Last week, we wrote about the proposed MNRE scheme to procure round-the-clock renewable power with blending with thermal power. As we noted, the need for firm, predictable power is all too clear. But it is odd that the government is asking the project developers to provide a solution for this. Not only is the scheme beyond scope of most renewable developers, it is also unlikely to receive reasonable bids from thermal IPPs because of their stressed financials and limited competition.

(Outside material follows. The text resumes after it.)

When the Li interstitial in monoclinic HfO2 (space group P21/c) (charge 0, spin 1/2, about C1 symmetry, nucleus: Hf with 7 O at 2.07 to 2.25 Å, 3.22 Å from the atom with the most spin) is calculated with r²SCAN on HSE06 geometries (remark: hardly checked against measurements for such a metal; this charge is never the stable one; the orbital term is left out, and may be large; the isotropic part lacks core polarization), the ¹⁷⁷Hf Fermi contact hyperfine interaction is -24.1 MHz and the ¹⁷⁷Hf anisotropic hyperfine parameter b (A∥ = a + 2b) is 4.89 MHz.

The responsibility of blending power from different sources should instead lie with the grid operator, load despatch centres and DISCOMs.
- The government is expecting project developers to bear additional risk and responsibility that they are not suited for;
- In the integrated project development-cum-manufacturing tender, the winning bidders have demanded cross-subsidy equivalent to more than 4x the capital cost of investing in manufacturing business;
- The developers and DISCOMs seem unwilling parties in this wasteful approach;
If the government persists with the scheme, it would be forced to pay over the odds for blended power. We have seen this recently with module manufacturing. After failing to incentivise domestic manufacturing over many years, the government launched integrated project development-cum-manufacturing tender in May 2018. The tender was repeatedly undersubscribed, cancelled and modified. In the end, the government is believed to have awarded 4,000 MW capacity to Azure and Adani (exact capacity still not confirmed) at a tariff of INR 2.92/ kWh, 14% higher than average tariff for SECI solar tenders in the last year.
This is a stupendous waste. In present value terms, the extra tariff is equivalent to a cross-subsidy of INR 20.2 billion (USD 285 million) per GW of cell and module manufacturing capacity, almost 4x the total capital cost of investing in such facility. The subsidy is potentially even higher because power generation projects are expected to come up over an extended period of 5 years when power tariffs could be much lower than seen in the last year. In effect, the government is asking DISCOMs (in turn, the end consumer) to bear the burden for poor competitiveness of domestic manufacturing business and its own failure to support the same.
There are several other instances where we believe that the government is mistakenly expecting to pass additional risk and responsibility to project developers:
- SECI’s 7,500 MW tender for projects in Leh-Ladakh region with over 2,000 km of high voltage transmission lines in developer scope,
- Forecasting and scheduling responsibility imposed on individual power projects rather than on grid management agencies,
- Focusing on provision of storage capacity at individual power project level rather than at transmission and/ or distribution level.
These proposals suggest an implicit admission of failure by the government agencies in fulfilling their obligations. But growing risk aversion means that the developers may shun these proposals altogether or extract too high a price. On their part, the DISCOMs may refuse to buy costly power thereby scuppering the government proposals.